Raymond Chen has posted a great blog today about why that approach will eventually end in tears.  You may get away with it for a while, or you may end up with horrific stack or heap corruption. The moral of the story is, any time you have a Win32 callback function, you need to make sure no exceptions leak.  Like this:

function MyWndEnumFunc(hwnd: HWND; lParam: LPARAM): BOOL; stdcall;
begin
  try
    if hwnd = TForm4(lParam).Handle then
      raise Exception.Create('Raise an exception just to demonstrate the issue');
    Result := True;
  except
    // Handle the exception, perhaps pass it to Application.HandleException,
    // or log it, or abort your app.  Just don’t let it bubble through any
    // Win32 code.  You need to write the HandleAllExceptions function!
    HandleAllExceptions;
    Result := False;
  end;
end;

If you use Delphi’s AllocateHwnd procedure, remember that it also does not handle exceptions for you (I’ve just reported this in QualityCentral as QC108653 as this caveat should at least be documented).  So you need to do it:

procedure TForm4.MyAllocatedWindowProc(var Message: TMessage);
begin
  try
    if Message.Msg = WM_USER then
      raise Exception.Create('Go wild!');
  except
    Application.HandleException(Self);  // Or whatever, just don’t let it leak
  end;
  with Message do Result := DefWindowProc(FMyHandle, Msg, wParam, lParam);
end;

procedure TForm4.FormCreate(Sender: TObject);
begin
  FMyHandle := AllocateHwnd(MyAllocatedWindowProc);
  SendMessage(FMyHandle, WM_USER, 0, 0);
end;

Why does switching languages hang my app?

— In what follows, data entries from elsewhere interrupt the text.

Crystal record: NiIn2F8 (P21/c)

The starting structure is that of MgAu2F8 (P21/c), with Mg replaced by Ni, and Au replaced by In.

VASP relaxed the atoms and the lattice in PBE+U, with PBE PAW potentials (F, Ni_pv, In_d), a 520 eV cutoff, Gaussian smearing of 0.05 eV, U = 6.2 eV on Ni d and 4×5×2 k-points along the computed cell's own vectors. r2SCAN was run once at that geometry, with no U, from the same starting spins. The spins are collinear and spin–orbit coupling is left out, so no moment has an orbital part. An atom's moment is the part within a sphere round it, so the atoms' moments needn't add up to the cell's. In a test, such moments on V to Ni lay typically 0.2 to 0.4 μB from measured ordered moments. In a test, a search of spin orders like the one below ended with antiparallel spins for three in four known antiferromagnets, and with parallel ones for seven in eight ferromagnets.

Computing times, on virtual CPUs of a shared Intel Xeon server
Method | k-points | Work | Runs | Total CPU time
PBE+U (VASP) | 4×5×2 | 1 cell of 22 atoms, relaxed | 3 | 3.4 h
r2SCAN (VASP) | 4×5×2 | 1 cell of 22 atoms, fixed geometry | 1 | 2 h
A total includes any relaxation, mostly from another method's geometry, and further runs for band edges, spin states, other properties or references, whose cells and meshes can differ.

The atoms moved far, or the cell changed much in shape, as it relaxed. So its bonds may not be those of the starting structure. The PBE+U formation energy is against the pure elements, each relaxed by the same method but with no U on Ni. It includes the fitted corrections of Wang et al. (2021) that the Materials Project uses: −0.462 eV for each F and −2.541 eV for each Ni. In a test on known compounds, such values lay typically 0.05 eV per atom from measured enthalpies, and over 0.18 in one case of ten. It doesn't show whether the crystal is stable against other compounds.

The crystal is monoclinic (P21/c). Its 22-atom cell in fractional coordinates:
a, b, c = 5.944, 4.464, 12.002 Å; α, β, γ = 90°, 109.01°, 90°
F 0.4141 0.7022 0.8355
F 0.5859 0.2022 0.6645
F 0.5859 0.2978 0.1645
F 0.4141 0.7978 0.3355
F 0.8258 0.7076 0.0486
F 0.1742 0.2076 0.4514
F 0.3438 0.795 0.0733
F 0.6562 0.295 0.4267
F 0.6562 0.205 0.9267
F 0.3438 0.705 0.5733
F 0.9128 0.7501 0.2943
F 0.0872 0.2501 0.2057
F 0.0872 0.2499 0.7057
F 0.9128 0.7499 0.7943
F 0.8258 0.7924 0.5486
F 0.1742 0.2924 0.9514
Ni 0.5 0.5 0
Ni 0.5 0 0.5
In 0.1439 0.7549 0.6802
In 0.8561 0.2549 0.8198
In 0.8561 0.2451 0.3198
In 0.1439 0.7451 0.1802

Spin moments in μB, in the same order of atoms:
PBE+U: 0.02 0.02 0.02 0.02 0.02 0.02 0.02 0.02 0.02 0.02 0.00 0.00 0.00 0.00 0.02 0.02 1.85 1.85 0.01 0.01 0.01 0.01
r2SCAN: 0.03 0.03 0.03 0.03 0.03 0.03 0.03 0.03 0.03 0.03 0.00 0.00 0.00 0.00 0.03 0.03 1.78 1.78 0.01 0.01 0.01 0.01

Property | Method and value
Net spin moment of the 22-atom cell | PBE+U gives 4.00 μB, r2SCAN gives 4.01 μB
Formation energy | PBE+U gives −2.600 eV/atom
Volume | PBE+U gives 13.69 Å³ per atom

In PBE+U the state given has parallel spins, and a gap at the computed k-points. Its spins started with sizes of 3 μB on Ni. The crystal was first relaxed from a start with parallel spins, and one other pattern of signs was then tried at that geometry. The first state is the one given. The other had antiparallel spins that cancel, and lay within 1 meV per atom of Ni of it, above or below. So small a difference leaves the true order open. The relaxation kept the symmetry of the atoms and their starting spins. Any distortions of under 0.02 Å were then averaged out.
Computed properties of Fe2Co3Pt7Cu2 (P4mm)

Fe2Co3Pt7Cu2 was derived from Fe2Co3Pt7Ni2 (P4mm; itself made from CoPt by substitution) by replacing Ni by Cu.

The geometry is from PBEsol (VASP, 500 eV cutoff) under symmetry constraints. Values from the machine-learned potential SevenNet-0 follow a separate relaxation.

Computing times, on virtual CPUs of a shared server
Method | k-points | One run
PBEsol (VASP) | 12×12×1 | 7.7 min on 16 CPUs
SevenNet-0 | n/a | under 1 s on 1 CPU
One run is the wall time to compute the 14-atom cell from scratch, at fixed geometry with those k-points, plus any analysis of its bands, orbitals and charges, which differs between methods.

The density of states is a broadened average over interpolated bands, and can be 20% or more from the value at the Fermi level itself. The spins were started parallel, and another order may lie lower.

Property | PBEsol | SevenNet-0
Formation energy (eV/atom) | −0.135 | −0.133
Spin moment per atom (μB) | 0.98 | n/a
Volume per atom (Å³) | 13.17 | 13.69
Bulk modulus (GPa) | n/a | 191
Density of states within 0.4 eV of E_F (states/eV per atom) | 0.91 | n/a

It has no band gap in PBEsol, and the states at the Fermi level are mainly Co d and Pt d. Local-orbital PBE in the program CP2K has no result, as it didn't converge within the allowed steps.

At 0 K, SevenNet-0 finds no imaginary vibration at the zone centre.

The crystal is tetragonal (P4mm). Its primitive cell in extended XYZ format, in Å:
14
Lattice="2.6898 0 0 0 2.6898 0 0 0 25.4767" pbc="T T T"
Fe 0 0 10.896
Fe 0 0 14.601
Co 0 0 3.593
Co 0 0 7.225
Co 0 0 21.86
Cu 0 0 25.473
Cu 0 0 18.256
Pt 1.345 1.345 1.843
Pt 1.345 1.345 5.422
Pt 1.345 1.345 9.032
Pt 1.345 1.345 12.743
Pt 1.345 1.345 16.405
Pt 1.345 1.345 20.097
Pt 1.345 1.345 23.629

Computed properties of Ni2Au (C2/m)

The starting structure is that of Ni (Fm-3m), with 1/3 of the Ni replaced by Au in one ordered arrangement.

Method
Structure relaxed by PBE in the program Quantum ESPRESSO. Relaxed separately: the machine-learned potential MACE-MPA-0.

Computing times, on virtual CPUs of a shared server
Method | k-points | One run
PBE (Quantum ESPRESSO) | 14×9×14 | 7.2 min on 16 CPUs
MACE-MPA-0 | n/a | under 1 s on 1 CPU
One run is the wall time to compute the 6-atom cell from scratch, at fixed geometry with those k-points, plus any analysis of its bands, orbitals and charges, which differs between methods.

The density of states is a broadened average over interpolated bands, and can be 20% or more from the value at the Fermi level itself. The spins were started parallel, and another order may lie lower.

Structure
The crystal is monoclinic (C2/m). Its primitive cell in POSCAR format:
Ni2Au
1.0
0 2.7338 0
-1.4732 0 4.2681
5.4091 -1.3669 4.3577
Ni Au
4 2
Direct
0.3438 0.5051 0.6876
0 0.5 0
0.5 0 0
0.6562 0.4949 0.3124
0.8379 0.0179 0.6757
0.1621 0.9821 0.3243

Properties
Property | Method and value
Formation energy (eV/atom) | PBE gives 0.152, MACE-MPA-0 gives 0.163
Spin moment per atom (μB) | PBE gives 0.38
Volume per atom (Å³) | PBE gives 13.44, MACE-MPA-0 gives 13.47
Bulk modulus (GPa) | MACE-MPA-0 gives 157
Density of states at E_F (states/eV per atom) | PBE gives 1.55

It has no band gap in PBE, and the states at the Fermi level are mainly Ni d.

Stability
At 0 K, MACE-MPA-0 finds no imaginary vibration in a supercell of 48 atoms. In PBE it is unstable against its elements.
In2HfBr6 (C2/m)

In2HfBr6 was built from Tl2ZrBr6 (C2/m) by replacing Zr by Hf, then replacing Tl by In.

r2SCAN: meta-GGA DFT (our DFT code), gave the structure
HSE06: hybrid DFT (VASP), at the r2SCAN geometry
PBEsol: plane-wave DFT (our DFT code), relaxed for itself
DD-RSH-CAM+SOC: dielectric-dependent hybrid DFT (our DFT code), at the r2SCAN geometry

Computing times, on virtual CPUs of a shared Intel Xeon server
Method | k-points | One run
r2SCAN (our DFT code) | 5×5×4 | 2.5 min on 1 CPU
PBEsol (our DFT code) | 5×5×4 | 92 s on 1 CPU
r2SCAN (our DFT code, second run) | 5×5×4 | 1.9 min on 1 CPU
DD-RSH-CAM+SOC (our DFT code) | 3×3×3 | 8.6 min on 4 CPUs
HSE06 (VASP) | 2×2×2 | not given
One run is the wall time to compute the 9-atom cell from scratch, at fixed geometry with those k-points, plus any analysis of its bands, orbitals and charges, which differs between methods. One run of DD-RSH-CAM+SOC (our DFT code) leaves out the run for its permittivity. Semilocal runs correct the energies, forces and stresses of HSE06 (VASP) for a coarse k-mesh, and a single run's time leaves them out.

A machine-learned potential finds that this structure, once disturbed, distorts and gains at least 14 meV per atom. The formation energy's elemental references include the Br2 molecule. DD-RSH-CAM is a range-separated dielectric-dependent hybrid on PBE, with full exact exchange at short range and a share 1/ε∞ at long range. Its range is here the published mean, and isn't fitted. By the cell's electronic permittivity in r2SCAN, 1/ε∞ is 22.7%. The HSE06 k-mesh is coarse, which can put its gap about 0.05 eV off.

Property | Method and value
Band gap (eV) | r2SCAN gives 2.88, HSE06 gives 3.44, PBEsol gives 2.36, DD-RSH-CAM+SOC gives 4.13
Formation energy (eV/atom) | r2SCAN gives −1.383, PBEsol gives −1.214
Volume per atom (Å³) | r2SCAN gives 33.12, PBEsol gives 31.21
Harmonic-mean hole mass (m_e) | r2SCAN gives 1.46, HSE06 gives 1.31, PBEsol gives 1.27
Long-wavelength refractive index | r2SCAN gives 2.10, PBEsol gives 2.27
Highest TO phonon at Γ (cm⁻¹) | r2SCAN gives 203, PBEsol gives 201

In r2SCAN the gap is indirect; the valence edge is mainly Br p and In s; the conduction edge is mainly Hf d. GAM in the program VASP disagrees on the volume per atom, giving 36.63 Å³.

At 0 K, r2SCAN finds a vibration that is very soft or unstable.

Monoclinic, C2/m (No. 12), with a = 12.838 Å, b = 7.454 Å, c = 7.716 Å, β = 126.2°
Br 4i (0.2437, 0, 0.319), 8j (0.4567, 0.254, 0.193)
Hf 2a (0, 0, 0)
In 4i (0.7561, 0, 0.239)

Hf has 6 Br at 2.60 to 2.62 Å; In has 5 Br at 3.35 to 3.41 Å.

Crystal record: RaSe2 (C2/c)

This crystal was derived from RaS2 (C2/c; itself a constructed crystal) by replacing S by Se.

Method
Our DFT code relaxed the cell in r2SCAN, with our DFT code's soft PAW datasets, plane waves to 540 eV, Gaussian smearing of 0.02 eV. That geometry also served for the hybrid HSE06 (VASP) and LAK (VASP). A copy was also relaxed with PBEsol (our DFT code).

Computing times, on virtual CPUs of a shared AMD EPYC server
Method | k-points | One run
r2SCAN (our DFT code) | 6×6×3 | 1.7 min on 1 CPU
PBEsol (our DFT code) | 6×6×3 | 62 s on 1 CPU
LAK (VASP) | 6×6×3 | not given
mTASK (VASP) | 6×6×3 | not given
HSE06 (VASP) | 3×3×2 | not given
One run is the wall time to compute the 6-atom cell from scratch, at fixed geometry with those k-points, plus any analysis of its bands, orbitals and charges, which differs between methods.

Spin-orbit coupling is left out of the properties listed below, though the crystal holds Ra.

Properties
Property | Method and value
Band gap (eV) | r2SCAN gives 1.19, HSE06 gives 1.81, PBEsol gives 0.62, LAK gives 1.50
Formation energy (eV/atom) | r2SCAN gives −1.548, PBEsol gives −1.312
Volume per atom (Å³) | r2SCAN gives 36.40, PBEsol gives 34.33
Bulk modulus (GPa) | PBEsol gives 33
Harmonic-mean electron mass (m_e) | PBEsol gives 0.207
Shear modulus (GPa) | PBEsol gives 10

In r2SCAN the gap is nearly direct; the valence edge is mainly Se p; the conduction edge is mainly Se p. mTASK in the program VASP disagrees on the harmonic-mean electron mass, giving 0.322 m_e. The machine-learned potential PET-MAD-S 1.6 has no result, as it relaxes the parent to another structure.

Stability
At 0 K, r2SCAN finds no imaginary vibration at the zone centre.

Structure
The crystal is monoclinic (C2/c). Its primitive cell in POSCAR format:
RaSe2
1.0
5.6115 0.0448 -0.0635
3.2708 4.5599 -0.0635
-4.7786 -2.4773 8.6535
Se Ra
4 2
Direct
0.7315 0.5021 0.524
0.2685 0.4979 0.476
0.4979 0.2685 0.976
0.5021 0.7315 0.024
0.8833 0.1167 0.75
0.1167 0.8833 0.25

Ra has 8 Se at 3.38 to 3.49 Å.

Cd5Be3Se6Te2 (R3m)

Cd5Be3Se6Te2 was built from Cd5Zn3Se6Te2 (R3m; itself made from CdSe by substitution) by replacing Zn by Be.

Structure relaxed by r2SCAN in our DFT code. Also run on that structure: the hybrid HSE06 (our DFT code). Relaxed separately: PBEsol (our DFT code).

Computing times, on virtual CPUs of a shared AMD EPYC server
Method | k-points | One run
r2SCAN (our DFT code) | 7×7×7 | 3.7 min on 2 CPUs
r2SCAN (VASP) | 7×7×7 | not given
PBEsol (our DFT code) | 7×7×7 | 2.1 min on 2 CPUs
HSE06 (our DFT code) | 4×4×4 | 60 s on 8 CPUs
CAM-B3LYP (our DFT code) | 4×4×4 | 2.5 min on 8 CPUs
One run is the wall time to compute the 16-atom cell from scratch, at fixed geometry with those k-points, plus any analysis of its bands, orbitals and charges, which differs between methods.

Spin-orbit coupling is left out of the properties listed below, though the crystal holds Te.

Trigonal, R3m (No. 160, hexagonal axes), with a = 4.137 Å, c = 83.610 Å
Be 3a (0, 0, 0.8701), 3a (0, 0, 0.7481), 3a (0, 0, 0.3808)
Se 3a (0, 0, 0.6621), 3a (0, 0, 0.5294), 3a (0, 0, 0.1516), 3a (0, 0, 0.7743), 3a (0, 0, 0.4072), 3a (0, 0, 0.0399)
Cd 3a (0, 0, 0.0084), 3a (0, 0, 0.6311), 3a (0, 0, 0.2484), 3a (0, 0, 0.4979), 3a (0, 0, 0.1203)
Te 3a (0, 0, 0.2814), 3a (0, 0, 0.8989)

At 0 K, the machine-learned potential PET-MAD-S 1.6 finds no imaginary vibration in a supercell of 64 atoms.

Property | r2SCAN | HSE06 | PBEsol
Band gap (eV) | 0.50 | 0.85 | 0.02
Formation energy (eV/atom) | −0.604 | n/a | −0.445
Volume per atom (Å³) | 25.82 | n/a | 25.12
Harmonic-mean electron mass (m_e) | 0.130 | n/a | n/a
Harmonic-mean hole mass (m_e) | 0.32 | n/a | n/a

In r2SCAN the gap is direct; the valence edge is mainly Te p; the conduction edge is mainly Cd s and Se s. CAM-B3LYP typically makes a semiconductor's gap 2.5 eV too wide. The hybrid CAM-B3LYP in our DFT code disagrees on the band gap, giving 3.29 eV.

This is a very short follow-up to yesterday’s blog about WM_INPUTLANGCHANGEREQUEST, WaitForSingleObject and applications hanging.

While I thought, yesterday, that this bug was no longer such a problem on Windows Vista and Windows 7, it turns out that if you assign a hotkey to a language (e.g. Alt+Shift+2), the KLF_SETFORPROCESS flag will be set when that hotkey is pressed.  This means that this issue is still a problem today.

This is not just a problem for Delphi.  I’ve found references to Outlook hanging, .NET 4.5 WPF applications hanging, and VC++ applications hanging.

Moral of the story (again): thread-safe code is hard.  Don’t believe that your code suddenly becomes thread-safe because you synchronize it to the main thread (no matter what the Delphi documentation tells you!)